Ruthin Craft Centre, Wales

Celebrating the painterly qualities in textile art often runs the risk of sounding as though mimicry of fine art is all textile art should aspire to. But in the case of Alice Kettle's recent Mythscapes series, comparison to the drawn line and painted brushstroke is inescapable. Far from mimicry, these spontaneous compositions of machine-stitched embroidery reflect a union of textile and fine art. Ghostly figures in the style of a child's intuitive mark-making are played out across vast picture planes, each thread tracing the nib of an ink pen or tip of a paintbrush. It is Kettle's ability to capture the expressive qualities of line weight that precede a child's being taught to write text - or stitch in tidy rows, for that matter - that makes these monumental works unique.

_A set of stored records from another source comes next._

First-principles data

HfZrSe4 (P21/m) / PBE / mean distance from the Se site to its 2 nearest neighbours 2.729 Å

First-principles data

HSE06 predicts that V4NiGa in Cmmm has a computed bandgap energy of 0.00 eV.

r2SCAN gives MgCd4Te5 in I-4 a computed bandgap energy of 1.54 eV.

HSE06 gives rhombohedral Al2O3 in R3m (+3% (0001) biaxial strain) a computed bandgap energy of 5.47 eV. As measured, unstrained Al2O3 (sapphire, R-3c) has a band gap of 9.25 eV.

r2SCAN predicts that cubic NbO in Pm-3m (pressure: 10 GPa) has a computed bandgap energy of 0.00 eV. Measurements on NbO (NaCl type, Pm-3m) at ambient pressure find a band gap of 0 eV (a metal, no gap).

PBEsol predicts that Sr2GeS4 in P21/m has a computed bandgap energy of 2.18 eV.

HSE06 predicts that CsAgPo in P4/nmm (+1% biaxial strain in the (001) plane) has a computed bandgap energy of 1.03 eV.

HSE06 predicts that orthorhombic Sc2InGaN4 in Cmmm has a computed bandgap energy of 1.59 eV.

HSE12+SOC predicts that monoclinic Ba2SnS4 in P21/m has a computed bandgap energy of 3.55 eV.

HSE06 predicts that monoclinic Ga2SbAs in Cm has a computed bandgap energy of 0.66 eV. In experiments on GaAs0.5Sb0.5 (alloy, F-43m), the band gap is 0.81 eV.

HSE06 predicts that trigonal CuInS2 in P3m1 has a computed bandgap energy of 0.00 eV. In experiments on CuInS2 (chalcopyrite, I-42d), the band gap is 1.5 eV (298 K).

GFN1-xTB (tight binding) predicts that tetragonal Cu2ZnCl4 in P-42m (fixed Cu2ZnBr4 cell) has a computed bandgap energy of 2.13 eV.

HISS predicts that triclinic Sn2Ge3C5Si2 in P1 has a computed bandgap energy of 1.12 eV.

PBEsol predicts that PdSn2 in Pnnm has a computed bandgap energy of 0.00 eV. Experiment gives PdSn2 (I41/acd) a band gap of 0 eV (a metal, no gap).

LDA+U+SOC gives orthorhombic GdNi4Sn in Cmmm a computed bandgap energy of 0.00 eV.

HSE06 gives rhombohedral Ir4Cu3 in R3 (pressure: 10 GPa) a computed bandgap energy of 0.00 eV.

N12 predicts that B1 CdS has a computed bandgap energy of 0.44 eV. Experiment gives CdS (phase not stated) a band gap of 2.42 eV (direct, bulk).

HSE06 predicts that tetragonal SiP in I4mm (fixed GeP cell) has a computed bandgap energy of 0.00 eV. In the lab, unstrained SiP (Cmc21) shows a band gap of 1.71 eV.

DD-r2SCANH gives tetragonal Ga2GeSe in I-42d (pressure: 4 GPa) a computed bandgap energy of 1.54 eV.

HISS gives cubic BaSrOsH6 in F-43m a computed bandgap energy of 3.89 eV.

LDA predicts that monoclinic La2CoRh2Ni in C2/m (uniaxial [010] strain of +1.6%, laterally clamped) has a computed bandgap energy of 0.00 eV.

rev-vdW-DF2 predicts that hexagonal Ca3SeC3 in P-6m2 (+2% (0001) biaxial strain) has a computed bandgap energy of 1.18 eV.

PBE0+SOC predicts that rhombohedral Pb2CdSnSe4 in R3m has a computed bandgap energy of 0.83 eV.

HISS+SOC gives trigonal K2Ga2S3Te in P3m1 (pressure: 1 GPa) a computed bandgap energy of 0.00 eV.

N12-SX predicts that chalcopyrite CdSnSb2 (+1.2% (100) biaxial strain) has a computed bandgap energy of 0.00 eV.

PBEsol gives monoclinic Bi4As2Se3O in Cm a computed bandgap energy of 0.16 eV.

PBEsol+D3(BJ) predicts that trigonal Al2BP2As in P3m1 (-1% (10-10) biaxial strain) has a computed bandgap energy of 0.92 eV.

HSEsol gives monoclinic Au2SbSn in Pm a computed bandgap energy of 0.00 eV.

LDA+SOC predicts that W2SiGe in P2/m (on the lattice of Ti2SiGe) has a computed bandgap energy of 0.00 eV.

optB88-vdW gives zincblende GaP in F-43m a computed bandgap energy of 1.35 eV. In experiments on GaP (F-43m), the band gap is 2.24 eV (sphalerite, 298 K).

HSE06 predicts that tetragonal In2Al2AsBi3 in P-4m2 (fixed In2Al2AsSb3 cell) has a computed bandgap energy of 0.00 eV.

r2SCAN+D4 predicts that anticotunnite Li2O (+1% [010] uniaxial strain) has a computed bandgap energy of 6.57 eV. In experiments on unstrained Li2O (Fm-3m), the optical gap is 6.6 eV (optical absorption).

r2SCAN predicts that trigonal ScY3Ga2N6 in P3m1 (fixed ScIn3Ga2N6 cell) has a computed bandgap energy of 1.70 eV.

The figures that populate Mythscapes float between the foreground and background of the picture plane. At times, the weight of stitched line is evocative of pentimenti, the ghostlike marks of erased lines that hover beneath the surface of a well-worked drawing. Subject matter for each work in the series is drawn from Homer's Odyssey, the stuff of classics scholars but also that of the human condition: struggle, triumph, loss, grief, and love. While the heroic myths that Kettle tells in thread are the roots of Western literature today, there is a graffiti-like quality to her renditions, as though she has captured locker-room scrawls from Homer's Greece.

Possibly it is speed one can sense in her work, reminiscent of graffiti: intuitive sweeps of thread build up the compositions through gestures rather than overly ordered increments. Many of these works are enormous (as much as 12 1/2 feet wide). Sadly, I saw this exhibition at the Ruthin Craft Centre in North Wales, a space that struggled to do justice to work that deserves an exhibition space in which viewers can step back and absorb details from a distance. Regrettably the small main gallery of the Ruthin Centre forced viewers to consider the work only at close distance. From this perspective, Kettle's metallic threads appear garish, whereas, when viewed from a distance, the same threads give the work their vibrancy. The showing also suffered from division of the work into two spaces (a second room across a courtyard included Kettle's smaller studies and drawings); the division disrupted the visual continuity of the exhibition and silenced the dialogue that could have occurred between the smaller pieces and the monumental works.

Nonetheless, I did not regret my chance to see these inspiring works. The length and breadth of Kettle's exhibition tour in the United Kingdom, which began in early 2004 and runs through 2005, is deserved testament to public appreciation of these ambitious textiles.